Output range, inclusive: from the line containing "WC predicts that" to the line containing "PBEsol gives fcc". Restate those lines from the data below word for word and only those.

──────── Given data

Computed values

MACE-MPA-0 (machine-learned potential) predicts that rhombohedral ScLa2FeO6 [R-3, No. 148] (remark: not the ground state) has a Γ-point frequency of the computational cell's topmost phonon branch of 595.5 1/cm.
PBE predicts that neutral Hg on the Sb site in hexagonal KHgSb [P6_3/mmc, No. 194] (24-atom cell, μ_i = μ_i(pure element)) (remark: doubtful) has a defect formation energy of 0.67 eV.
vdW-DF-C09 gives P substituting for S (site 5 of 5) in Sn4S5Se3 [P1] (1 in 10) a net μ_spin per cell of 0.998 Bohr magnetons and a maximum spin magnetic moment on a single atom of 0.376 Bohr magnetons.
rVV10 predicts that monoclinic ZrHfBr5Cl [Cm, No. 8] has a calculated bandgap of 0.00 eV.
PBE gives CdSnMoO6 [P312] an elastic stiffness coefficient c13 of 58.75 GPa, an elastic stiffness coefficient c33 of 107.5 GPa, an elastic stiffness coefficient c44 of 22.01 GPa, a Poisson's ratio (Hill) of 0.349, a v_L (polycrystal) of 5.040 km/s and a v_t (polycrystal) of 2.428 km/s.
vdW-DF-cx predicts that θ-Al2Cu(101) [I4/mcm, No. 140] (slab thickness = 5.6 Å) has a work function φ of 4.34 eV.
PBE gives Fe substituting for Zr in cubic BaZrO3 [Pm-3m] (25% Fe) a net μ_spin per cell of 4.001 Bohr magnetons and a maximum spin magnetic moment on a single atom of 3.321 Bohr magnetons.
rev-vdW-DF2 predicts that a Bi-for-Te substitution (next to 3 W) in hexagonal ordered W0.5Mo0.5Te2 [P-6m2, No. 187] (with 6.25% bismuth) has a cell parameter a of 3.528 angstrom, a lattice parameter c of 14.12 angstrom, an average of the 3 shortest interatomic distances from the doping site of 2.885 angstrom and a change in cell volume per atom of -0.162 %.
LDA gives chalcopyrite silver gallium ditelluride an elastic stiffness coefficient c44 of 26.84 GPa, a Poisson's ratio (Hill) of 0.338, a v_L (polycrystal) of 3.615 km/s, a v_t (polycrystal) of 1.788 km/s and a θ_D^el of 194.6 K. When it is measured, the longitudinal speed of sound is 2.99 km/s and the Debye temperature is 212 K (chalcopyrite).
WC predicts that hexagonal LuOs2 [P6_3/mmc, No. 194] (remark: doubtful: it includes the strain energy of another functional's geometry) has a formation enthalpy of -0.34 eV atom⁻¹.
revPBE predicts that Pt3PdSi4 [Pm] has a density of states within about 0.4 eV of the Fermi energy of 0.246 states/eV per atom.
r²SCAN predicts that trigonal ordered Mg0.5Zn0.5Se(11-20) [P3m1, No. 156] (slab thickness = 8.3 Å) has an electron affinity (EA) of 3.32 eV.
PBEsol gives rhombohedral dialuminum trisulfide (Al2S3) [R-3c, No. 167] an elastic stiffness coefficient c44 of 51.99 GPa, a Poisson's ratio (Hill) of 0.269, a v_L (polycrystal) of 7.803 km/s, a v_t (polycrystal) of 4.389 km/s and a θ_D^el of 564.5 K.
PBEsol gives fcc palladium(001) (slab thickness = 13.8 Å) a density of states within about 0.2 eV of the Fermi energy of 2.266 states/eV per atom.
PBE predicts that rhombohedral nickel trialuminide (NiAl3) [R-3m, No. 166] has a density of states within about 0.2 eV of the Fermi energy of 0.318 states/eV per atom and a Fermi velocity averaged over the Fermi surface of 6.608 10⁵ m/s.
HSE06@PBE predicts that wurtzite gallium monophosphide has a calculated minimum direct band gap of 2.030 eV. When GaP (P63mc) is measured, the band gap is 2.19 eV (nanostructure, film, 10 K, photoluminescence excitation).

────────────────

◆ **Output for this exercise**
WC predicts that hexagonal LuOs2 [P6_3/mmc, No. 194] (remark: doubtful: it includes the strain energy of another functional's geometry) has a formation enthalpy of -0.34 eV atom⁻¹.
revPBE predicts that Pt3PdSi4 [Pm] has a density of states within about 0.4 eV of the Fermi energy of 0.246 states/eV per atom.
r²SCAN predicts that trigonal ordered Mg0.5Zn0.5Se(11-20) [P3m1, No. 156] (slab thickness = 8.3 Å) has an electron affinity (EA) of 3.32 eV.
PBEsol gives rhombohedral dialuminum trisulfide (Al2S3) [R-3c, No. 167] an elastic stiffness coefficient c44 of 51.99 GPa, a Poisson's ratio (Hill) of 0.269, a v_L (polycrystal) of 7.803 km/s, a v_t (polycrystal) of 4.389 km/s and a θ_D^el of 564.5 K.
PBEsol gives fcc palladium(001) (slab thickness = 13.8 Å) a density of states within about 0.2 eV of the Fermi energy of 2.266 states/eV per atom.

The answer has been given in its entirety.